Choice

Each of you comes from a specific context, with a unique personal history and with a distinctive vocation. In designing this learning environment I am seeking to provide as much flexibility as I can, while still creating a space in which we can learn together. Towards that end there is required reading that we will all do together, and there is a foundational textbook that you can choose from the following list. To help you make a choice, here are some brief notes on each book:

Fashion Me a People, Maria Harris

This is a classic book of religious education, written by one of the foremost Catholic educators of the last several decades. Harris organizes her discussion of “the curriculum of the church” in the classic categories of didache, kerygma, leiturgia, koinonia and diakonia. The book includes a series of useful questions at the end of each chapter, making it a great book to use as a sourcebook for an education committee in a congregational setting.

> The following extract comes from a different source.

Relaxed crystal structures

GeAs2Se4 (R-3m), relaxed in r2SCAN+D4:
{"group": "R-3m", "cell": {"a": 3.819, "c": 37.86}, "sites": [["Ge", "3a", 0, 0, 0], ["As", "6c", 0, 0, 0.4235], ["Se", "6c", 0, 0, 0.1276], ["Se", "6c", 0, 0, 0.2898]]}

The Church as Learning Community, Norma Cook Everist

This is Everist’s comprehensive textbook of Lutheran Christian education. Organized around specifically biblical engagement, the book also introduces a number of key learning theories.

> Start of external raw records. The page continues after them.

Relaxed structures: RhPd2Cu9

One point defect at a time was put into RhPd2Cu9: Cu vacancy (site 3 of 4); Rh vacancy. The perfect cell has 48 atoms. Its lattice was held, and the atoms relaxed.

RhPd2Cu9 (P4/mmm), relaxed in r2SCAN:
{"group": "P4/mmm", "cell": {"a": 3.661, "c": 11.026}, "sites": [["Cu", "1c", 0.5, 0.5, 0], ["Cu", "2e", 0, 0.5, 0.5], ["Cu", "2h", 0.5, 0.5, 0.3328], ["Cu", "4i", 0, 0.5, 0.165], ["Pd", "2g", 0, 0, 0.3327], ["Rh", "1a", 0, 0, 0]]}

RhPd2Cu9 (P4/mmm), relaxed in PBEsol:
{"group": "P4/mmm", "cell": {"a": 3.644, "c": 10.969}, "sites": [["Cu", "1c", 0.5, 0.5, 0], ["Cu", "2e", 0, 0.5, 0.5], ["Cu", "2h", 0.5, 0.5, 0.3329], ["Cu", "4i", 0, 0.5, 0.1652], ["Pd", "2g", 0, 0, 0.3328], ["Rh", "1a", 0, 0, 0]]}

A neutral Cu vacancy (site 3 of 4) in RhPd2Cu9 (P4/mmm), 48-atom cell, relaxed in r2SCAN:
{"group": "I4mm", "cell": {"a": 7.321, "c": 22.052}, "sites": [["Cu", "2a", 0, 0, 0.0827], ["Cu", "2a", 0, 0, 0.2505], ["Cu", "2a", 0, 0, 0.583], ["Cu", "2a", 0, 0, 0.7509], ["Cu", "2a", 0, 0, 0.9164], ["Cu", "4b", 0, 0.5, 0.0838], ["Cu", "4b", 0, 0.5, 0.2497], ["Cu", "4b", 0, 0.5, 0.4164], ["Cu", "8d", 0, 0.2494, 0.1678], ["Cu", "8d", 0, 0.2495, 0.6672], ["Cu", "8d", 0, 0.2502, 0.5007], ["Cu", "8d", 0, 0.2504, 0.3317], ["Cu", "8d", 0, 0.2509, 0.9987], ["Cu", "8d", 0, 0.2512, 0.8339], ["Pd", "8c", 0.2424, 0.2424, 0.4164], ["Pd", "8c", 0.249, 0.249, 0.0834], ["Rh", "8c", 0.2488, 0.2488, 0.7503]]}

A neutral Cu vacancy (site 3 of 4) in RhPd2Cu9 (P4/mmm), 48-atom cell, relaxed in PBEsol:
{"group": "I4mm", "cell": {"a": 7.288, "c": 21.938}, "sites": [["Cu", "2a", 0, 0, 0.0826], ["Cu", "2a", 0, 0, 0.2503], ["Cu", "2a", 0, 0, 0.5831], ["Cu", "2a", 0, 0, 0.7509], ["Cu", "2a", 0, 0, 0.9164], ["Cu", "4b", 0, 0.5, 0.0837], ["Cu", "4b", 0, 0.5, 0.2498], ["Cu", "4b", 0, 0.5, 0.4165], ["Cu", "8d", 0, 0.2495, 0.1677], ["Cu", "8d", 0, 0.2496, 0.6671], ["Cu", "8d", 0, 0.2497, 0.5006], ["Cu", "8d", 0, 0.2499, 0.3319], ["Cu", "8d", 0, 0.2509, 0.9987], ["Cu", "8d", 0, 0.2512, 0.834], ["Pd", "8c", 0.2424, 0.2424, 0.4164], ["Pd", "8c", 0.249, 0.249, 0.0834], ["Rh", "8c", 0.2488, 0.2488, 0.7503]]}

A neutral Rh vacancy in RhPd2Cu9 (P4/mmm), 48-atom cell, relaxed in r2SCAN:
{"group": "I4/mmm", "cell": {"a": 7.321, "c": 22.052}, "sites": [["Cu", "8h", 0.2476, 0.2476, 0], ["Cu", "16m", 0.2495, 0.2495, 0.1655], ["Cu", "16n", 0, 0.2453, 0.0803], ["Cu", "16n", 0, 0.2504, 0.2498], ["Cu", "16n", 0, 0.2507, 0.418], ["Pd", "4e", 0, 0, 0.1653], ["Pd", "4e", 0, 0, 0.3335], ["Pd", "8g", 0, 0.5, 0.1656], ["Rh", "2b", 0, 0, 0.5], ["Rh", "4c", 0, 0.5, 0]]}

A neutral Rh vacancy in RhPd2Cu9 (P4/mmm), 48-atom cell, relaxed in PBEsol:
{"group": "I4/mmm", "cell": {"a": 7.288, "c": 21.938}, "sites": [["Cu", "8h", 0.2473, 0.2473, 0], ["Cu", "16m", 0.2495, 0.2495, 0.1656], ["Cu", "16n", 0, 0.2453, 0.0804], ["Cu", "16n", 0, 0.2504, 0.2498], ["Cu", "16n", 0, 0.2507, 0.4179], ["Pd", "4e", 0, 0, 0.1655], ["Pd", "4e", 0, 0, 0.3336], ["Pd", "8g", 0, 0.5, 0.1656], ["Rh", "2b", 0, 0, 0.5], ["Rh", "4c", 0, 0.5, 0]]}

Teaching the Faith: Forming the Faithful, Parrett, Kang and Packer

This recent and comprehensive book is written from a more conservative and evangelical perspective than the other choices. It, too, like Everist, is a textbook which is biblically oriented and which explores a number of key learning theories.

Teaching as a Sacramental Act, Mary Elizabeth Moore

This book is an advanced foundational textbook, suitable for those who already have a lot of experience with religious education and are interested in challenging themselves a bit more in thinking about the liturgical and sacramental elements of formation.

Soul Stories, Anne Wimberly

This is a classic text in religious education, written from the perspective of an African American educator who works in largely African American contexts. That distinctive focus makes it a particularly interesting and brilliant book for the ways in which it illuminates the heart of Christian life for all Christians.